5B. [Repositories] Publishing and Using Shared Libraries in Code Repositories12. Create Clean Passengers Output Datasets Part 1

12 - Create clean “passengers” output datasets, part 1

This content is also available at learn.palantir.com ↗ and is presented here for accessibility purposes.

📖 Task Introduction

In the previous tutorial (Working with Raw Files) you created a Datasource Project: Passengers project and associated passengers_logic code repository that so far has produced a set of raw and preprocessed passenger datasets.
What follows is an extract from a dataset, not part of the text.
"that_mode_mostly_changes": ["O4–H19", "F10–H19"], "free_energy_at_25_C_kJ_per_mol": {"ωB97M-V": 32.9, "PBE0-D3(BJ)": 37.2, "r²SCAN-D4": 24.3, "LC-ωPBE-D3(BJ)": 39.4, "ωB97M-V in C-PCM": 31.5}, "energy_without_thermal_terms_by_ωB97M-V_kJ_per_mol": -42.4, "centre": "Si5", "centre's_charge": 1.9, "centre's_neighbours": [{"atoms": "Si5–O4", "group": "OH(As), which leaves", "length_ang": 1.852, "bond_order": 0.45, "charge": -0.85, "hydrogen_bonds_accepted": 0}, {"atoms": "Si5–O6", "group": "OH", "length_ang": 1.668, "bond_order": 0.7, "charge": -0.91, "hydrogen_bonds_accepted": 1, "angle_from_the_leaving_atom": 92}, {"atoms": "Si5–O7", "group": "OH", "length_ang": 1.689, "bond_order": 0.66, "charge": -0.89, "hydrogen_bonds_accepted": 1, "angle_from_the_leaving_atom": 87}, {"atoms": "Si5–O8", "group": "OH", "length_ang": 1.671, "bond_order": 0.71, "charge": -0.92, "hydrogen_bonds_accepted": 0, "angle_from_the_leaving_atom": 90}, {"atoms": "Si5–F9", "group": "F", "length_ang": 1.703, "bond_order": 0.5, "charge": -0.65, "hydrogen_bonds_accepted": 0, "angle_from_the_leaving_atom": 178}], "other_changing_bonds": [{"atoms": "O4–H19", "length_ang": 1.196, "bond_order": 0.44}, {"atoms": "F10–H19", "length_ang": 1.156, "bond_order": 0.39}]}, {"point": "intermediate 2", "what": "an adduct", "molecules": "AsSiH₆O₆F + F⁻ + 3 H₂O", "free_energy_at_25_C_kJ_per_mol": {"ωB97M-V": 31.9, "PBE0-D3(BJ)": 35.7, "r²SCAN-D4": 24.6, "LC-ωPBE-D3(BJ)": 38.0, "ωB97M-V in C-PCM": 28.2}, "energy_without_thermal_terms_by_ωB97M-V_kJ_per_mol": -45.8, "centre": "Si5", "centre's_charge": 1.9, "centre's_neighbours": [{"atoms": "Si5–O4", "group": "OH(As), which leaves", "length_ang": 1.956, "bond_order": 0.37, "charge": -0.79, "hydrogen_bonds_accepted": 0}, {"atoms": "Si5–O6", "group": "OH", "length_ang": 1.651, "bond_order": 0.74, "charge": -0.94, "hydrogen_bonds_accepted": 0, "angle_from_the_leaving_atom": 90}, {"atoms": "Si5–O7", "group": "OH", "length_ang": 1.68, "bond_order": 0.66, "charge": -0.89, "hydrogen_bonds_accepted": 1, "angle_from_the_leaving_atom": 85}, {"atoms": "Si5–O8", "group": "OH", "length_ang": 1.654, "bond_order": 0.74, "charge": -0.94, "hydrogen_bonds_accepted": 0, "angle_from_the_leaving_atom": 90}, {"atoms": "Si5–F9", "group": "F", "length_ang": 1.695, "bond_order": 0.51, "charge": -0.65, "hydrogen_bonds_accepted": 0, "angle_from_the_leaving_atom": 177}]}, {"point": "saddle 3", "what": "Between the two ends of its descents, Si5–O4 breaks.", "unstable_mode_per_cm": "134i", "that_mode_mostly_changes": ["O4–Si5"], "free_energy_at_25_C_kJ_per_mol": {"ωB97M-V": 32.6, "PBE0-D3(BJ)": 36.6, "r²SCAN-D4": 25.1, "LC-ωPBE-D3(BJ)": 40.4, "ωB97M-V in C-PCM": 25.2}, "energy_without_thermal_terms_by_ωB97M-V_kJ_per_mol": -42.8, "centre": "Si5", "centre's_charge": 1.93, "centre's_neighbours": [{"atoms": "Si5–O4", "group": "OH(As), which leaves", "length_ang": 2.248, "bond_order": 0.23, "charge": -0.81, "hydrogen_bonds_accepted": 0}, {"atoms": "Si5–O6", "group": "OH", "length_ang": 1.63, "bond_order": 0.77, "charge": -0.93, "hydrogen_bonds_accepted": 0, "angle_from_the_leaving_atom": 85}, {"atoms": "Si5–O7", "group": "OH", "length_ang": 1.664, "bond_order": 0.68, "charge": -0.89, "hydrogen_bonds_accepted": 1, "angle_from_the_leaving_atom": 81}, {"atoms": "Si5–O8", "group": "OH", "length_ang": 1.634, "bond_order": 0.77, "charge": -0.93, "hydrogen_bonds_accepted": 0, "angle_from_the_leaving_atom": 85}, {"atoms": "Si5–F9", "group": "F", "length_ang": 1.66, "bond_order": 0.54, "charge": -0.63, "hydrogen_bonds_accepted": 0, "angle_from_the_leaving_atom": 177}]}, {"point": "the products' complex", "molecules": "SiH₃O₃F + AsH₃O₃ + F⁻ + 3 H₂O", "free_energy_at_25_C_kJ_per_mol": {"ωB97M-V": 0.3, "PBE0-D3(BJ)": -6.6, "r²SCAN-D4": -16.3, "LC-ωPBE-D3(BJ)": 5.7, "ωB97M-V in C-PCM": -6.7}, "energy_without_thermal_terms_by_ωB97M-V_kJ_per_mol": -78.3, "centre": "Si5", "centre's_charge": 1.98, "centre's_neighbours": [{"atoms": "Si5–O4", "group": "OH(As), which leaves", "length_ang": 3.887, "bond_order": 0, "charge": -0.85, "hydrogen_bonds_accepted": 1}, {"atoms": "Si5–O6", "group": "OH", "length_ang": 1.625, "bond_order": 0.77, "charge": -0.95, "hydrogen_bonds_accepted": 0}, {"atoms": "Si5–O7", "group": "OH", "length_ang": 1.628, "bond_order": 0.75, "charge": -0.93, "hydrogen_bonds_accepted": 1}, {"atoms": "Si5–O8", "group": "OH", "length_ang": 1.613, "bond_order": 0.81, "charge": -0.96, "hydrogen_bonds_accepted": 0}, {"atoms": "Si5–F9", "group": "F", "length_ang": 1.613, "bond_order": 0.61, "charge": -0.6, "hydrogen_bonds_accepted": 0}]}], "barrier": {"at_25_C_kJ_per_mol": {"ωB97M-V": 52.2, "PBE0-D3(BJ)": 50.4, "r²SCAN-D4": 39.9, "LC-ωPBE-D3(BJ)": 53.8, "ωB97M-V in C-PCM": 45.9}, "range_over_the_methods_kJ_per_mol": 13.9, "that_range_as_percent_of_ωB97M-V's_barrier": 27, "by_ωB97M-V_it_runs": "from the separate reactants to saddle 1", "its_parts_by_ωB97M-V_kJ_per_mol": {"energy_in_a_vacuum": -109.0, "the_continuum": 89.2, "zero_point_energy": 11.9, "thermal_enthalpy": -4.3, "minus_T_times_entropy": 64.4}, "the_same_rise_by_the_structures'_B3LYP-D4_kJ_per_mol": 49.1}, "rates": [{"celsius": 25, "barrier_by_ωB97M-V_kJ_per_mol": 52.2, "log10_of_the_rate_per_second_with_1_mol_per_L_of_etchant": {"ωB97M-V": 3.6, "PBE0-D3(BJ)": 4.0, "r²SCAN-D4": 5.8, "LC-ωPBE-D3(BJ)": 3.4, "ωB97M-V in C-PCM": 4.8},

In this task, we’ll prepare to create a clean output as we did for the flight alerts datasource project.

🔨 Task Instructions

  1. Open your /Datasource Project: Passengers folder and click on your passengers_logic repository to open it.
  2. Create a new branch from Master called yourName/feature/clean_data (e.g., jmeier/feature/clean_data).
  3. We’ll be using your new shared cleaning library, so using the steps followed in the prior exercises (in your flight_alerts_logic repository), add your cleaning library to your repository (hint: start by clicking the Libraries icon on the upper left side of your screen).
  4. Return to your repository Files and right click on the /datasets file (e.g., /transforms-python/src/myproject/datasets/) and choose New folder.
  5. Name your new folder clean.